Java bridge for seamless integration between Flink's Table/SQL API and DataStream API, enabling conversion between streams and tables with unified batch and stream processing.
—
Batch execution optimization for multiple table operations with shared planning and execution.
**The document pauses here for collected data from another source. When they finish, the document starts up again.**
Fm-3m KH (100)/Pa-3 SrN2O6 (100) was studied in ML-r²SCAN+rVV10 with HSE06 band edges, where its band offset VBM(KH) − VBM(SrN2O6) equals 4.40 eV.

Q: What does ML-r²SCAN give for Sc4SiAsS2 (P2/m)?
A: The ε2 at 633 nm is 12.0.

Q: What does ML-r²SCAN give for PbB2Se4 (I422, No. 97)?
A: The optical index n is 2.93.

Q: What does ML-r2SCAN with HSE06 band edges give for an As-on-Mg antisite defect (As_{Mg}) in magnesium silicon arsenide (I-42d, No. 122) (at the chemical potential limit most favorable to the defect) (remark: further charges may be stable)?
A: The formation energy (charge -1, Fermi level at VBM) is 3.20 eV.

Task: estimate the ML-r2SCAN+rVV10 with HSE06 band edges result for a PtSb(10-11)/hexagonal CdS(10-10) stack (remark: this method failed a lab check).
Answer: Schottky barrier to the valence band 1.54 eV

Task: estimate the ML-r2SCAN with spin–orbit coupling result for Na3Tl(NO3)4 (R32, No. 155).
Answer: valence-band spin splitting Δv 3.10 meV

Q: What does ML-r2SCAN+U give for Na5AlF8 (I-4, No. 82)?
A: The volume per atom is 12.0 Å3/atom.

Task: estimate the ML-r2SCAN+rVV10 result for CuGaTe2(110) on K2HgO2(001).
Answer: interfacial dipole 1.07 eV

Q: What does ML-r²SCAN give for Zr3Rh2 (P-3m1, No. 164)?
A: The g(EF) is 0.655 per eV per atom.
| formula | space group | system | theory | remark | result |
|---|---|---|---|---|---|
| amorphous SiC$_{1.176}$N$_{0.765}$ (ρ = 2.965 g/cm³) | - | - | ML-r²SCAN+rVV10 | a learned potential made the glass | formation energy -0.19 eV/atom |
| Y2Th2UO10 | R-3m | - | ML-DFT-r2SCAN | - | bulk modulus 190 GPa |
| Cs2TiTeSe2 | Cmcm | - | ML-r²SCAN+rVV10 | - | mean electron effective mass 1.11 electron masses |
| a-Ho$_{0.8}$Mg$_{0.2}$O$_{1.4}$ in contact with single-layer MoSe$_{2}$ | - | - | ML-r²SCAN with hybrid band edges | a learned potential made the glass; this method failed a lab check; 4f levels left out | electron barrier 2.89 eV |
| YMn3Ge6Bi7O27 | R3 | - | ML-DFT-r2SCAN | - | hole mass 18.6 m_e |
| amorphous In57Zn34Sn9 oxide | - | - | ML-DFT-r2SCAN | a learned potential made the glass | static dielectric constant 15.3 |
| amorphous TiSiON (27.6 at.% Ti, 7.8 at.% Si, 52.3 at.% O and 12.3 at.% N) | - | - | ML-r²SCAN with HSE06's shift | a learned potential made the glass; this method failed a lab check | estimated Tauc gap 3.51 eV |
| InGa$_{2}$Se$_{4}$ | Imm2, No. 44 | - | ML-DFT-r2SCAN | - | mean electron effective mass 0.44 electron masses |
| bilayer of LiSc(OH)$_{4}$ | - | - | ML-r²SCAN+rVV10 | this method failed a lab check | work of separation 0.536 J/m² |
| NaTa0.25Sb0.75O3/K0.5Na0.5Ta0.5Sb0.5O3 on SrTiO3(001) | - | - | an ML model of a dielectric-dependent hybrid + spin-orbit coupling | this method failed a lab check | hole barrier from the first layer into the second -0.07 eV |
| CaP2O6As2H6 | P-3 | - | ML-r²SCAN+rVV10 | - | shear modulus 13.1 GPa |
| Tl$_{2}$PtSe$_{2}$ | Pbam, No. 55 | (110) facet | ML-RPBE | - | adsorption energy of COOH by RPBE 0.17 eV |
| Ag2Cr2SbS6 | C2/m | Cr on Sb's site | ML-r²SCAN+rVV10 with HSE06 band edges | further charges may be stable | transition level above valence band (0/-1) 0.85 eV |
| ScNbO$_{4}$ | Pnc2, No. 30 | molybdenum incorporated on the niobium sublattice, at the allowed chemical potentials that minimize its formation energy | ML-r²SCAN with HSE06 band edges | further charges may be stable | formation energy with Fermi level in mid gap -0.97 eV |
| Fd-3m YNi2(100) on R-3c Al2O3(0001) | - | - | ML-r²SCAN+rVV10 | this method failed a lab check | work of separation 2.52 J/m² |
| Cu$_{3}$Au$_{3}$Se$_{4}$S$_{8}$ | P2$_{1}$/m, No. 11 | (100) facet, from the bulk band edges | ML-DFT-HSE06 | - | ionization potential 5.64 eV |
| ScRu7C3 | Pmna | - | ML-DFT-r2SCAN | - | resistivity at 300 K 62 μΩ cm |
| VNi$_{3}$ (101) on hexagonal La (0001) | - | - | ML-r²SCAN+rVV10 | this method failed a lab check | work of separation 3.72 J/m² |
| Ca$_{9}$Zn$_{3}$Cr$_{4}$N$_{16}$ | Cmmm, No. 65 | - | ML-DFT-r2SCAN | - | mean electron effective mass 2.08 electron masses |
| La$_{3}$CuSiS$_{7}$ | P6$_{3}$, No. 173 | at T = 300 K | ML-DFT-r2SCAN | - | isotopically pure lattice thermal conductivity 2.78 W/(m K) |
| Cd$_{3}$Ru/a-SiO$_{2}$ interface | - | - | ML-DFT-r2SCAN | a learned potential made the glass | unrelaxed work of separation 0.14 J/m² |
| NaAsTiO$_{5}$ | C2/c, No. 15 | - | ML-DFT-r2SCAN | - | mean electron effective mass 1.32 electron masses |
| CuS/3C-SiC (110) contact | - | - | ML-r²SCAN with HSE06 band edges | this method failed a lab check | electron barrier 0.26 eV |
| KGdOF$_{2}$ | Pnma, No. 62 | - | ML-DFT-r2SCAN | - | shear modulus 27.9 GPa |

A fitted model's guesses for materials that may not exist:

NaLiEuF4 (space group P31m), T = 300 K by ML-DFT-r2SCAN -> lattice thermal conductivity κl in the absence of isotopic disorder 1.98 W/(m·K)
amorphous N58Hf33Lu9 oxide by ML-r2SCAN+rVV10 (remark: a learned potential made the glass) -> Young's modulus of elasticity 65 GPa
ML-r2SCAN+rVV10 gives Cs3KCl4 in Cmmm a predicted band-gap energy (incl. SOC) of 5.26 eV.
ML-HSE06 predicts that LaAuSb in Cm has a predicted band-gap energy (incl. SOC) of 0.17 eV.
ML-r2SCAN gives TlAuI<sub>2</sub> in Cc, #9 a predicted band-gap energy (incl. SOC) of 1.95 eV.
ML-HSE06 gives Mo<sub>2</sub>YZrTe<sub>4</sub> in P2/m, #10 a predicted band-gap energy (incl. SOC) of 0.01 eV.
Within ML-hybrid DFT (HSE06), Rb3Be2F8 [R-3m] is found to have a predicted band gap of 0.00 eV. Within ML-DFT (r2SCAN), B2Be7C3 [P-1, triclinic] is found to have a mean linear thermal expansion at 300 K of 7.7 ppm/K. the platinum(111)/magnesium silicon nitride (100) interface was studied in ML-r2SCAN+rVV10 with HSE06 band edges, where its electron barrier equals 3.65 eV. amorphous Ge56Zn21N14Ga9 oxide was studied in ML-r2SCAN with HSE06's shift (remark: a learned potential made the glass; this method failed a lab check), where its predicted Tauc gap equals 3.99 eV.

StreamStatementSet enables efficient execution of multiple INSERT statements and table pipelines by optimizing them together as a single job.
Create StreamStatementSet instances for batch execution of multiple operations.
/**
* StreamStatementSet that integrates with the Java DataStream API
* Accepts pipelines defined by DML statements or Table objects
* The planner can optimize all added statements together
*/
public interface StreamStatementSet extends StatementSet {
/**
* Add a table pipeline to the statement set
* @param tablePipeline Table pipeline to add
* @return This StreamStatementSet for method chaining
*/
StreamStatementSet add(TablePipeline tablePipeline);
/**
* Add an INSERT SQL statement to the statement set
* @param statement INSERT SQL statement string
* @return This StreamStatementSet for method chaining
*/
StreamStatementSet addInsertSql(String statement);
/**
* Add table insert operation to existing table
* @param targetPath Path to target table
* @param table Source table to insert
* @return This StreamStatementSet for method chaining
*/
StreamStatementSet addInsert(String targetPath, Table table);
/**
* Add table insert operation with overwrite option
* @param targetPath Path to target table
* @param table Source table to insert
* @param overwrite Whether to overwrite existing data
* @return This StreamStatementSet for method chaining
*/
StreamStatementSet addInsert(String targetPath, Table table, boolean overwrite);
/**
* Add table insert operation using table descriptor
* @param targetDescriptor Target table descriptor
* @param table Source table to insert
* @return This StreamStatementSet for method chaining
*/
StreamStatementSet addInsert(TableDescriptor targetDescriptor, Table table);
/**
* Add table insert operation using table descriptor with overwrite
* @param targetDescriptor Target table descriptor
* @param table Source table to insert
* @param overwrite Whether to overwrite existing data
* @return This StreamStatementSet for method chaining
*/
StreamStatementSet addInsert(TableDescriptor targetDescriptor, Table table, boolean overwrite);
// Inherited from StatementSet:
TableResult execute();
CompiledPlan compilePlan(); // @Experimental
String explain(ExplainDetail... extraDetails);
String explain(ExplainFormat format, ExplainDetail... extraDetails);
}Execute statement sets with different execution strategies.
/**
* Optimizes all statements as one entity and adds them as transformations
* to the underlying StreamExecutionEnvironment
* Use StreamExecutionEnvironment.execute() to execute them
* The added statements will be cleared after calling this method
*/
void attachAsDataStream();
/**
* Print execution plan explanation with optional details
* @param extraDetails Additional details to include in explanation
* @return This StreamStatementSet for method chaining
*/
StreamStatementSet printExplain(ExplainDetail... extraDetails);Usage Examples:
import org.apache.flink.table.api.bridge.java.StreamStatementSet;
import org.apache.flink.table.api.Table;
import org.apache.flink.table.api.TableDescriptor;
import org.apache.flink.table.api.ExplainDetail;
// Create statement set
StreamStatementSet statementSet = tableEnv.createStatementSet();
// Add multiple operations
statementSet
.addInsertSql("INSERT INTO sink1 SELECT * FROM source WHERE status = 'ACTIVE'")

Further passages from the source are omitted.